PROBLEM REQUIREMENTS ▸
Please tally how many lines in the entries below include the word "methods", giving only the number.

RECORD EXTRACTS ▸
********************

YSc4AlN6 (P4mm)

The starting structure is that of ScN (Fm-3m), with 1/6 of the Sc replaced by Al and 1/6 of the Sc replaced by Y in one ordered arrangement.

PBEsol: plane-wave DFT (Quantum ESPRESSO), gave the structure
MACE-MPA-0: machine-learned potential, relaxed for itself

Computing times, on virtual CPUs of a shared server
Method | k-points | One run
PBEsol (Quantum ESPRESSO) | 10×10×2 | 2.3 min on 8 CPUs
TPSS (VASP) | 10×10×2 | not given
MACE-MPA-0 | n/a | under 1 s on 1 CPU
One run is the wall time to compute the 12-atom cell from scratch, at fixed geometry with those k-points, plus any analysis of its bands, orbitals and charges, which differs between methods.

A machine-learned potential finds that this structure, once disturbed, distorts and gains at least 11 meV per atom. The density of states is a broadened average over interpolated bands, and can be 20% or more from the value at the Fermi level itself. A review of the runs doubts the density of states, as the average over energy may be far from the value at the Fermi level itself, and can even change the other way.

The crystal is tetragonal (P4mm). Its primitive cell in extended XYZ format, in Å:
12
Lattice="-3.1887 0 0 0 -3.1887 0 0 0 13.4393" pbc="T T T"
N 0 0 2.268
N -1.594 -1.594 4.536
N 0 0 6.588
N -1.594 -1.594 8.697
N 0 0 11.285
N -1.594 -1.594 0.046
Al -1.594 -1.594 6.618
Sc 0 0 0.095
Sc -1.594 -1.594 2.324
Sc 0 0 4.537
Sc -1.594 -1.594 11.337
Y 0 0 8.866

At 0 K, MACE-MPA-0 finds it unstable, with imaginary vibration at the zone centre (down to 261i cm⁻¹).

Formation energy (eV/atom): PBEsol gives −1.815, MACE-MPA-0 gives −1.669
Volume per atom (Å³): PBEsol gives 11.39, MACE-MPA-0 gives 11.78
Density of states within 0.4 eV of E_F (states/eV per atom): PBEsol gives 0.04

It has no band gap in PBEsol, and the states at the Fermi level are mainly N p and Sc d.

Computed properties of Pd8Zn (I4/mmm)

Pd8Zn was built from Pd8Al (I4/mmm) by replacing Al by Zn.

How was it computed?
We optimised the atoms and lattice with plane-wave r2SCAN, keeping the symmetry. For comparison we relaxed it with the hybrid HSE06 and PBEsol.

Computing times, on virtual CPUs of a shared Intel Xeon server
Method | k-points | One run
r2SCAN | 9×9×9 | 2.7 min on 2 CPUs
PBEsol | 9×9×9 | 3 min on 1 CPU
HSE06 | 9×9×9 | 2.1 min on 16 CPUs
One run is the wall time to compute the 9-atom cell from scratch, at fixed geometry with those k-points, plus any analysis of its bands, orbitals and charges, which differs between methods.

HSE06 tends to make a metal's bands too wide and its moments too large, so a GGA is often nearer to measurement. The density of states is a broadened average over interpolated bands, and can be 20% or more from the value at the Fermi level itself.

Where are the atoms?
The crystal is tetragonal (I4/mmm). Its primitive cell in POSCAR format:
Pd8Zn
1.0
-4.1383 4.1383 1.934
4.1383 -4.1383 1.934
4.1383 4.1383 -1.934
Zn Pd
1 8
Direct
0 0 0
0.3362 0.3362 0.6724
0.6638 0.6638 0.3276
0.3362 0.6638 0
0.6638 0.3362 0
0 0.3307 0.3307
0 0.6693 0.6693
0.3307 0 0.3307
0.6693 0 0.6693

What does the calculation predict?
Property | Method and value
Formation energy (eV/atom) | r2SCAN gives −0.171, HSE06 gives −0.229, PBEsol gives −0.158
Volume per atom (Å³) | r2SCAN gives 14.72, HSE06 gives 14.79, PBEsol gives 14.38
Bulk modulus (GPa) | PBEsol gives 197
Density of states at E_F (states/eV per atom) | r2SCAN gives 1.18, HSE06 gives 0.76, PBEsol gives 1.24
Shear modulus (GPa) | PBEsol gives 61
Debye temperature from elasticity (K) | PBEsol gives 313

It has no band gap in r2SCAN, and the states at the Fermi level are mainly Pd d. It has none in HSE06 either. The tight-binding model GFN1-xTB disagrees on the shear modulus, giving 18 GPa. The machine-learned potential PET-MAD-S 1.6 disagrees on the shear modulus, giving 41 GPa.

What is known of its stability?
At 0 K, r2SCAN finds no imaginary vibration at the zone centre.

PtCd15 (P-6m2)

PtCd15 was built from PtAu15 (P-6m2) by replacing Au by Cu, then replacing Cu by Cd.

r2SCAN: meta-GGA DFT (our DFT code), gave the structure
PBEsol: plane-wave DFT (our DFT code), relaxed for itself
PET-OMAD-S: machine-learned potential, relaxed for itself
optPBE-vdW: plane-wave DFT (VASP), relaxed for itself

Computing times, on virtual CPUs of a shared AMD EPYC server
Method | k-points | One run
r2SCAN (our DFT code) | 7×7×4 | 90 s on 2 CPUs
r2SCAN (VASP) | 7×7×4 | not given
PBEsol (our DFT code) | 7×7×4 | 1.7 min on 1 CPU
optPBE-vdW (VASP) | 7×7×4 | not given
r2SCAN+SOC (our DFT code) | 7×7×4 | 96 s on 8 CPUs
HSE06 (our DFT code) | 7×7×4 | 2.6 min on 16 CPUs
PET-OMAD-S | n/a | under 1 s on 1 CPU
One run is the wall time to compute the 16-atom cell from scratch, at fixed geometry with those k-points, plus any analysis of its bands, orbitals and charges, which differs between methods.

optPBE-vdW is a nonlocal van der Waals functional whose exchange was fitted to molecular dimers. The density of states is a broadened average over interpolated bands, and can be 20% or more from the value at the Fermi level itself.

The crystal is hexagonal (P-6m2). Its primitive cell in extended XYZ format, in Å:
16
Lattice="6.1792 0 0 -3.0896 5.3513 0 0 0 9.9124" pbc="T T T"
Pt 0 0 0
Cd 0 0 4.956
Cd 0 3.568 2.557
Cd 0 3.568 7.355
Cd 1.505 2.699 0
Cd -1.505 2.699 0
Cd 0 5.305 0
Cd 1.577 2.657 4.956
Cd 4.602 2.657 4.956
Cd 3.09 0.037 4.956
Cd 4.666 0.874 2.369
Cd 1.514 0.874 7.543
Cd 3.09 3.604 2.369
Cd 4.666 0.874 7.543
Cd 1.514 0.874 2.369
Cd 3.09 3.604 7.543

Property | r2SCAN | PBEsol | PET-OMAD-S | optPBE-vdW
Formation energy (eV/atom) | −0.042 | −0.040 | −0.049 | −0.028
Volume per atom (Å³) | 20.49 | 19.83 | 19.74 | 21.90
Bulk modulus (GPa) | n/a | n/a | 69 | n/a
Density of states within 0.4 eV of E_F (states/eV per atom) | 0.24 | 0.24 | n/a | 0.30
Highest phonon at Γ (cm⁻¹) | n/a | 148 | 151 | n/a

It has no band gap in r2SCAN, and the states at the Fermi level are mainly Cd p and Cd s. It has none in HSE06 either.

At 0 K, PBEsol finds no imaginary vibration at the zone centre.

Computed properties of In4B4As3P5 (Pmm2)

This crystal was modelled from In4Ga4As3Sb5 (Pmm2; itself made from InGaSb2 by substitution) by replacing Ga by B, then replacing Sb by P.

The geometry is from PBEsol (VASP, 520 eV cutoff) under symmetry constraints. Values from the machine-learned potential PET-MAD-S 1.6 follow a separate relaxation.

Computing times, on virtual CPUs of a shared server
Method | k-points | One run
PBEsol (VASP) | 9×9×2 | 4.4 min on 8 CPUs
r2SCAN (VASP) | 9×9×2 | 13 min on 16 CPUs
PET-MAD-S 1.6 | n/a | under 1 s on 1 CPU
One run is the wall time to compute the 16-atom cell from scratch, at fixed geometry with those k-points, plus any analysis of its bands, orbitals and charges, which differs between methods.

The density of states is a broadened average over interpolated bands, and can be 20% or more from the value at the Fermi level itself. The formation energy's elemental references include orthorhombic P.

Orthorhombic, Pmm2 (No. 25), with a = 3.605 Å, b = 3.637 Å, c = 22.493 Å
B 1a (0, 0, 0.0005), 1a (0, 0, 0.2530), 1a (0, 0, 0.4960), 1a (0, 0, 0.7482)
As 1b (0, 1/2, 0.0507), 1c (1/2, 0, 0.6980), 1b (0, 1/2, 0.7981)
In 1d (1/2, 1/2, 0.1317), 1d (1/2, 1/2, 0.3747), 1d (1/2, 1/2, 0.6177), 1d (1/2, 1/2, 0.8793)
P 1c (1/2, 0, 0.2070), 1b (0, 1/2, 0.2986), 1c (1/2, 0, 0.4501), 1b (0, 1/2, 0.5417), 1c (1/2, 0, 0.9548)

At 0 K, PET-MAD-S 1.6 finds no imaginary vibration in a supercell of 64 atoms. In PBEsol it is unstable against its elements.

Method | Formation energy (eV/atom) | Volume per atom (Å³) | Bulk modulus (GPa) | Density of states within 0.4 eV of E_F (states/eV per atom)
PBEsol | 0.117 | 18.43 | n/a | 0.11
PET-MAD-S 1.6 | 0.012 | 18.67 | 93 | n/a

It has no band gap in PBEsol.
Magnetic moments of Pd4Ni3Ga7 (R3)

The starting structure is that of Pd7Zn3Ga4 (R3), with the Pd on one of its sites replaced by Ni, and Zn replaced by Ga.

VASP relaxed the atoms and the lattice in PBE, with PBE PAW potentials (Ni_pv, Ga_d, Pd), a 520 eV cutoff, Gaussian smearing of 0.1 eV and 6×6×6 k-points along the computed cell's own vectors. The spins are collinear and spin–orbit coupling is left out, so no moment has an orbital part. An atom's moment is the part within a sphere round it, so the atoms' moments needn't add up to the cell's.

Computing times, on virtual CPUs of a shared server
Method | k-points | Work | Runs | Total CPU time
PBE (VASP) | 6×6×6 | 1 cell of 14 atoms, relaxed | 6 | 8.8 h
A total includes any relaxation, mostly from another method's geometry, and further runs for band edges, spin states, other properties or references, whose cells and meshes can differ.

The PBE formation energy is against the pure elements, each relaxed by the same method, and has no fitted corrections. In a test on known compounds, such values lay typically 0.05 eV per atom from measured enthalpies, and over 0.18 in one case of ten. It doesn't show whether the crystal is stable against other compounds.

The crystal is trigonal (R3). Its 14-atom cell in extended XYZ format, in Å:
14
Lattice="5.7091 3.2962 1.7531 -5.7091 3.2962 1.7531 0 -6.5923 1.7531" pbc="T T T"
Ni 3.27 -3.552 2.641
Ni 1.441 4.608 2.641
Ni -4.711 -1.056 2.641
Ga 2.381 0.274 3.507
Ga -0.954 -2.199 3.507
Ga -1.427 1.925 3.507
Ga 1.033 2.319 1.744
Ga 1.492 -2.054 1.744
Ga -2.525 -0.265 1.744
Ga 0 0 5.166
Pd -1.458 -4.618 2.58
Pd -3.27 3.572 2.58
Pd 0 0 2.544
Pd 4.728 1.046 2.58

Spin moments in μB, in the same order of atoms:
PBE: 0.00 0.00 0.00 0.00 0.00 0.00 0.00 0.00 0.00 0.00 0.00 0.00 0.00 0.00

Net spin moment of the 14-atom cell: PBE gives 0.00 μB
Formation energy: PBE gives −0.465 eV/atom
Volume: PBE gives 14.14 Å³ per atom

In PBE the state given has no atom with a moment of 0.1 μB or more, and no gap or one of under 0.1 eV. Its spins started with sizes of 1.5 μB on Ni. The crystal was first relaxed from a start with parallel spins, and two other patterns of signs were then tried at that geometry. Both ended with much the same moments as the first. An order that wasn't tried may lie lower. The relaxation kept the symmetry of the atoms and their starting spins. Any distortions of under 0.02 Å were then averaged out.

********************

SOLVED EXERCISE ▸
4